Assigned task: In the forum post about SSD Trim, which drive did the writer test against a DDR3 ramdrive in modded Skyrim?

Selected text:
*** Block opens ***

How exactly do you "manually optimize" them?

 

 

Any how i looked it up, you have to forcefully enable trim through windows, sometimes ssd's block trim if its not on a Intel machine from being enabled through there proprietary Software, so you need to forcefully enable it through a third party.

SSD don't need to "block trim", since there's nothing to block, it's a command sent to them. They can just ignore it, but if they did ignore the command, there is absolutely nothing anyone else can do about it. You can't force it, since it's not an operation, it's just information.

 

If you don't have AHCI or RAID enabled, on the other hand, or don't have your motherboard driver installed (whether it's an AMD or Intel one), then Trim would not work. Installing the drivers and setting correct mode matters.

 

 

Trim support in OS affects, primarily, drive lifespan, by marking space as available before it happens through sector map or own analysis, thus providing onboard GC with more spare capacity and allowing for a lower WA ratio.

 

It also provides an improvement in write speed when the drive is close to filled up. The effect is most noticeable when the drive has just filled up, since GC does the same on its own later otherwise.

 

 

Remarkable, i had a 12fps increase sense then.

Which was 4hours ago.

Look, I'm sorry to say this, but you're making extraordinary claims related to SSD that stand to redefine a lot of concepts about how computers work.

 

Benchmarks show that even SSD vs HDD has only minor effect on average fps (significant on minimal fps) and SSD write speed outright doesn't come into equation when it comes to game performance.

 

The very nature of using Trim command is also such that it will slow down the reduction in write speed - possibly even to zero - but not, by itself, improve it. While you would see a gain after most of the drive is overwritten, it has no passive effects.

 

My own tests specifically in modded Skyrim have shown no statistically significant performance difference between a really old and slow X25-M drive and a DDR3 ramdrive. There is a significant difference in startup times, which is why I run games off a ramdrive for mod debugging, but not in performance once it's loaded. If you're getting significant fps difference from completely minor changes, the only explanation is that something else is horribly wrong.

*** Block closes ***

Dataset excerpts:
*** Block opens ***

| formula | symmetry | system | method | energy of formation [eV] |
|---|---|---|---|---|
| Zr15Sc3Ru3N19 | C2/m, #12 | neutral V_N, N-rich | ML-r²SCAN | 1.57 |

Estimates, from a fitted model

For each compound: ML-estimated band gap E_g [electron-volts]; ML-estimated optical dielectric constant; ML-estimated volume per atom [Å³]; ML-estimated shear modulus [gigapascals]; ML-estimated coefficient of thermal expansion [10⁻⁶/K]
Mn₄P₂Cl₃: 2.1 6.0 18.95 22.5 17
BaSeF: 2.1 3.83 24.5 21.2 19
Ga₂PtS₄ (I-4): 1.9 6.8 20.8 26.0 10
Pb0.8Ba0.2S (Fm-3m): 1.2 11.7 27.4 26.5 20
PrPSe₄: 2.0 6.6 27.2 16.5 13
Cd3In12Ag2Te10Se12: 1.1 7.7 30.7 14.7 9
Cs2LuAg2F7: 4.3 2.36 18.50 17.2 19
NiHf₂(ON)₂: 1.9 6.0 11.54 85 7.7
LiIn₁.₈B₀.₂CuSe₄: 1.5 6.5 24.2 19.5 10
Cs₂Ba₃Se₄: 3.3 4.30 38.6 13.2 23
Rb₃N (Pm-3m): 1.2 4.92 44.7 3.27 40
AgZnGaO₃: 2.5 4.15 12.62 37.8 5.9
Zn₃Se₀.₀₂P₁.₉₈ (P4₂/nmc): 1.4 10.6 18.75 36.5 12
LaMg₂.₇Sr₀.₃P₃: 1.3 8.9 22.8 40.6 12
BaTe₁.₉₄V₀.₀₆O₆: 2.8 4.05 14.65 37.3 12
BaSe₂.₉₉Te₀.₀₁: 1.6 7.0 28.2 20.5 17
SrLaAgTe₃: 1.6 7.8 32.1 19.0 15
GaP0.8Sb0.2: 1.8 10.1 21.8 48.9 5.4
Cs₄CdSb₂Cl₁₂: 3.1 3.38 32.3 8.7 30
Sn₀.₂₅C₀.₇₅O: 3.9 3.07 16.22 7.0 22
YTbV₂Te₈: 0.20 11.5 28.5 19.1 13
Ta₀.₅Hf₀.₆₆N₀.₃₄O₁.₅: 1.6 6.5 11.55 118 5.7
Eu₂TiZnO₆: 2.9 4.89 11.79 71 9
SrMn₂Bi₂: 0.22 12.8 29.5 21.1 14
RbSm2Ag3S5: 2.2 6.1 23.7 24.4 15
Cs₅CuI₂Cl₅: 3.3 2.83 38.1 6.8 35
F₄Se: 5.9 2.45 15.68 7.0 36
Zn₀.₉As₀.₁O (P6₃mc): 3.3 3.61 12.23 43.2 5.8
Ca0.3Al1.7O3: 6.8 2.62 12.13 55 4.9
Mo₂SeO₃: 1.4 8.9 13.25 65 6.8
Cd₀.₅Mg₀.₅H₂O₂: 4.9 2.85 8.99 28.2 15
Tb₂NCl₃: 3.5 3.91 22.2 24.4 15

*** Block closes ***
*** Block opens ***

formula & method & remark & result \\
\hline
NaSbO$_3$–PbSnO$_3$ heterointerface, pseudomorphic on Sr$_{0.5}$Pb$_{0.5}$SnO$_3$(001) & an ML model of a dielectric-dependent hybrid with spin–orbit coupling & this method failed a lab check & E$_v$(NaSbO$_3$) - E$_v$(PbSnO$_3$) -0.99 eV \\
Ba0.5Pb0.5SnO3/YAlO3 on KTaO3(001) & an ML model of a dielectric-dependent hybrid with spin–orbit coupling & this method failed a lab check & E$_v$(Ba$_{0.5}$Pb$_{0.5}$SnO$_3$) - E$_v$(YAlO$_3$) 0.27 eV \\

*** Block closes ***
*** Block opens ***

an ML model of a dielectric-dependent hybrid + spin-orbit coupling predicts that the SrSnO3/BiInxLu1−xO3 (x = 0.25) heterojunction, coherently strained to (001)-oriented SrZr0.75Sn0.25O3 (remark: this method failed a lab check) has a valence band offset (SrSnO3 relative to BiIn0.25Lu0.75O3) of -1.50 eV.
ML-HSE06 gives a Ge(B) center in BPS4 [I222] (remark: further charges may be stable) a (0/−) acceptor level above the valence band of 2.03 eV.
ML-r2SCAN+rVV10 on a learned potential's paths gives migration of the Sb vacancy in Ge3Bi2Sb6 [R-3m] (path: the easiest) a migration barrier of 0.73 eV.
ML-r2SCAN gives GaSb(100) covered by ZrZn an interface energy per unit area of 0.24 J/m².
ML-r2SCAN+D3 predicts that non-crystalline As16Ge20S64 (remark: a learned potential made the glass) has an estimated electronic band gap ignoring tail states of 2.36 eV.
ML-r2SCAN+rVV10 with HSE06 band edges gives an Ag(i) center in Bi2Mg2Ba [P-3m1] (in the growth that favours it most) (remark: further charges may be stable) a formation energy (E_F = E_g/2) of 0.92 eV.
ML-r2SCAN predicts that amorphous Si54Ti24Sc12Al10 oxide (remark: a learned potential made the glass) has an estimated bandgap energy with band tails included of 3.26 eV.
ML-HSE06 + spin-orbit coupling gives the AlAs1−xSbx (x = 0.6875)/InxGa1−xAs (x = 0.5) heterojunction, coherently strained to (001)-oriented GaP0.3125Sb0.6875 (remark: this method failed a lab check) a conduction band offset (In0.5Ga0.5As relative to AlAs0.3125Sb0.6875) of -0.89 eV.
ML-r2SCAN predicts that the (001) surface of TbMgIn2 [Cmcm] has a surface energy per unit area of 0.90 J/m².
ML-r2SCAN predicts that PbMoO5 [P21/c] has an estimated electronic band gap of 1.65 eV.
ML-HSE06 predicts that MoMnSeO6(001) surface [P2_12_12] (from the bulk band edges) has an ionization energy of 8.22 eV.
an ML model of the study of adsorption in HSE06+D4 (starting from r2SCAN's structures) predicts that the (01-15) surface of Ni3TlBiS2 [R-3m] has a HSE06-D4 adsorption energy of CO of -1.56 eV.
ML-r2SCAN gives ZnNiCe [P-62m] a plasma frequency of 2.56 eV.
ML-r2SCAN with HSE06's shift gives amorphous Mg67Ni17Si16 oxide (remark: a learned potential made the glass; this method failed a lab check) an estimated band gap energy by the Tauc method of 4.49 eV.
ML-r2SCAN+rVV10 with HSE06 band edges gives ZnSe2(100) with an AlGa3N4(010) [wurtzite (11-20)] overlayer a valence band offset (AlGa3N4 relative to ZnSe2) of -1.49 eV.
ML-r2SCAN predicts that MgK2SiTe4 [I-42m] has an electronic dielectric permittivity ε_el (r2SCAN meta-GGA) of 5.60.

*** Block closes ***

Your solution: A really old and slow X25-M drive.